[Text excerpt]
If you spend a big chunk of your week looking after someone — a parent, partner, child or friend with an illness or disability — there's a payment for that, and millions of carers never claim it. It works differently in the UK and Ireland, so this guide covers both. Caring is unpaid work that saves the state a fortune; this is a small recognition of it.
Quick facts
- Who
- You care for someone 35+ hours a week (UK) / full-time (Ireland)
- UK
- A weekly Carer's Allowance, with an earnings limit
- Ireland
- Carer's Allowance (means-tested) or Carer's Benefit (PRSI-based)
- Bonus (IE)
- An annual Carer's Support Grant paid every June
- Where
- GOV.UK (UK) · MyWelfare / gov.ie (Ireland)
In the UK
You can usually claim Carer's Allowance if:
- You care for someone for at least 35 hours a week.
- The person you care for gets a qualifying disability benefit (such as PIP daily living, Attendance Allowance, or Disability Living Allowance).
- You earn under the weekly earnings limit after allowable deductions (the limit rises most years — check the current figure).
- You're not in full-time education.
It's a weekly payment, and importantly it can come with National Insurance credits that protect your State Pension. It can also affect (or be affected by) other benefits, so it's worth checking the whole picture.
[/Text excerpt]
## Problem A
According to the guide to payments for carers, in which month is the annual Carer's Support Grant paid?
## Problem B
List every benefit that the guide to payments for carers names in parentheses after the words "qualifying disability benefit".
[Recorded information]
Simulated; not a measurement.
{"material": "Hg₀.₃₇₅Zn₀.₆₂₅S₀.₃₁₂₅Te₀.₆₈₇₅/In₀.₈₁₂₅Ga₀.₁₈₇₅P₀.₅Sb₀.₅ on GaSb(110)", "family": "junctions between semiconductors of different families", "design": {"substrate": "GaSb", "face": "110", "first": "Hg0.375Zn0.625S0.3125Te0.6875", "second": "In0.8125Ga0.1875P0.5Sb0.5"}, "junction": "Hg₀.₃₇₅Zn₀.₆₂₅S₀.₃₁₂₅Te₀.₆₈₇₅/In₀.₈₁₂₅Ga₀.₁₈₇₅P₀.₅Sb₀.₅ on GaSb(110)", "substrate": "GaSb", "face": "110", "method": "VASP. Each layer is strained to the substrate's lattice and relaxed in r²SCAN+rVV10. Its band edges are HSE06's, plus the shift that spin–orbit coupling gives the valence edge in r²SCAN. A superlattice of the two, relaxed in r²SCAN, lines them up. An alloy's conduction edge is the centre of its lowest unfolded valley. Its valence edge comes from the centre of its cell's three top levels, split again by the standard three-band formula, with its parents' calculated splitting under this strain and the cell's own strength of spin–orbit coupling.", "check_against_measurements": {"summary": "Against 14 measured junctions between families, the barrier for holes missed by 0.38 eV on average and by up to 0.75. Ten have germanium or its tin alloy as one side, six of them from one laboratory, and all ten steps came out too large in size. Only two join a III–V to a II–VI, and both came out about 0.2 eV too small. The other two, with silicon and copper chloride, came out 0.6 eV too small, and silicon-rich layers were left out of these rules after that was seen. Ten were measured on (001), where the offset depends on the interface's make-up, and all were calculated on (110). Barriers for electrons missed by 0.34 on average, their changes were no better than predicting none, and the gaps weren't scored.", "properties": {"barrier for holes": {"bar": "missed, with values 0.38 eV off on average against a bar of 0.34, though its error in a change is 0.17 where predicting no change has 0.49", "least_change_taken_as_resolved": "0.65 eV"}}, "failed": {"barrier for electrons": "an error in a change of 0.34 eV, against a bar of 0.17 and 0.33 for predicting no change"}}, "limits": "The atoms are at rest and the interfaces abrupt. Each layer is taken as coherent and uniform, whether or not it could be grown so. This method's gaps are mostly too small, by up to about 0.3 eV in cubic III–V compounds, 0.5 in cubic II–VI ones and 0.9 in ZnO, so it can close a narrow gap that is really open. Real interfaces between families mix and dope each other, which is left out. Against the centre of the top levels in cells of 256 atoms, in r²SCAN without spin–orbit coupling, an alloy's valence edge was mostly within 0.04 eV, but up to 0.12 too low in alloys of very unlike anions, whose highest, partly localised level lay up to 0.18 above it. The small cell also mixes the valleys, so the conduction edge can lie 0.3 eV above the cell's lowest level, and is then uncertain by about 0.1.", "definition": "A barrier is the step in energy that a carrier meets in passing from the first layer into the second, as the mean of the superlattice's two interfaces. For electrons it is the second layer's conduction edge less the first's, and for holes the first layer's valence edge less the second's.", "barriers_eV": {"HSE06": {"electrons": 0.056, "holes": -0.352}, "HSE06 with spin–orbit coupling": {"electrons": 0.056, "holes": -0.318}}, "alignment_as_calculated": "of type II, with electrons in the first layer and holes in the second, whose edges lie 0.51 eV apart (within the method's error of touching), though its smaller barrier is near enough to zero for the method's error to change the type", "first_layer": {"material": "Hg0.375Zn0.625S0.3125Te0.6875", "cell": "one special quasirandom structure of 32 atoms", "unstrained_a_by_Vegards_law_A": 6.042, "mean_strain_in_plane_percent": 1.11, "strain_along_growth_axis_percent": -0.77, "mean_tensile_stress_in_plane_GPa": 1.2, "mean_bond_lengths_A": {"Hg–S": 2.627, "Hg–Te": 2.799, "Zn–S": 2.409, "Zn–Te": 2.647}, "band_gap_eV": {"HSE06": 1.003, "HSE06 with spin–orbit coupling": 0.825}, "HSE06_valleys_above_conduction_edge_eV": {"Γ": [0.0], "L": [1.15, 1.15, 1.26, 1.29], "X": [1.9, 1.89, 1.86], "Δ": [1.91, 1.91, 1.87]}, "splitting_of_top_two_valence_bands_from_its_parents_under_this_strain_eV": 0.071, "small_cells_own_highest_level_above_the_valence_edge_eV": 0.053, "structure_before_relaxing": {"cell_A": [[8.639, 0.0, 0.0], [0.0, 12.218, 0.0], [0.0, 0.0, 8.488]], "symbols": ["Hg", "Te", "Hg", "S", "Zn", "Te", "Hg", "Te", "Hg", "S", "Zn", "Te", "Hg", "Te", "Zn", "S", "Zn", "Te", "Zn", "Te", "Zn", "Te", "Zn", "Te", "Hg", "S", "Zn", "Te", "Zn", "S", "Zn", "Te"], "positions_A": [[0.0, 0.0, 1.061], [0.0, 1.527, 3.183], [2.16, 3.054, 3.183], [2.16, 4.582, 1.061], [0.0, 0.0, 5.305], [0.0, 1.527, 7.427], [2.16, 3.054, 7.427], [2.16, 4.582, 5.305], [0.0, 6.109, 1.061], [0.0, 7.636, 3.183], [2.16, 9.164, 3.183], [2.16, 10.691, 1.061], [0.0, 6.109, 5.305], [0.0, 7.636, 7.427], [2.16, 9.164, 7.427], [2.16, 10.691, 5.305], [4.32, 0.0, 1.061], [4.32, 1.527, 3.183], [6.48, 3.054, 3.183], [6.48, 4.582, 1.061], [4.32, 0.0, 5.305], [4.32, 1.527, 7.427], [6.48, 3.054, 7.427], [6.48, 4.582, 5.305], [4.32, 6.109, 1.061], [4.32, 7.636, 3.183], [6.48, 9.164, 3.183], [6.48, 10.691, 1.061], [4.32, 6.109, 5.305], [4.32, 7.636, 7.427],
[/Recorded information]
## Exercise response A
June

## Exercise response B
- PIP daily living
- Attendance Allowance
- Disability Living Allowance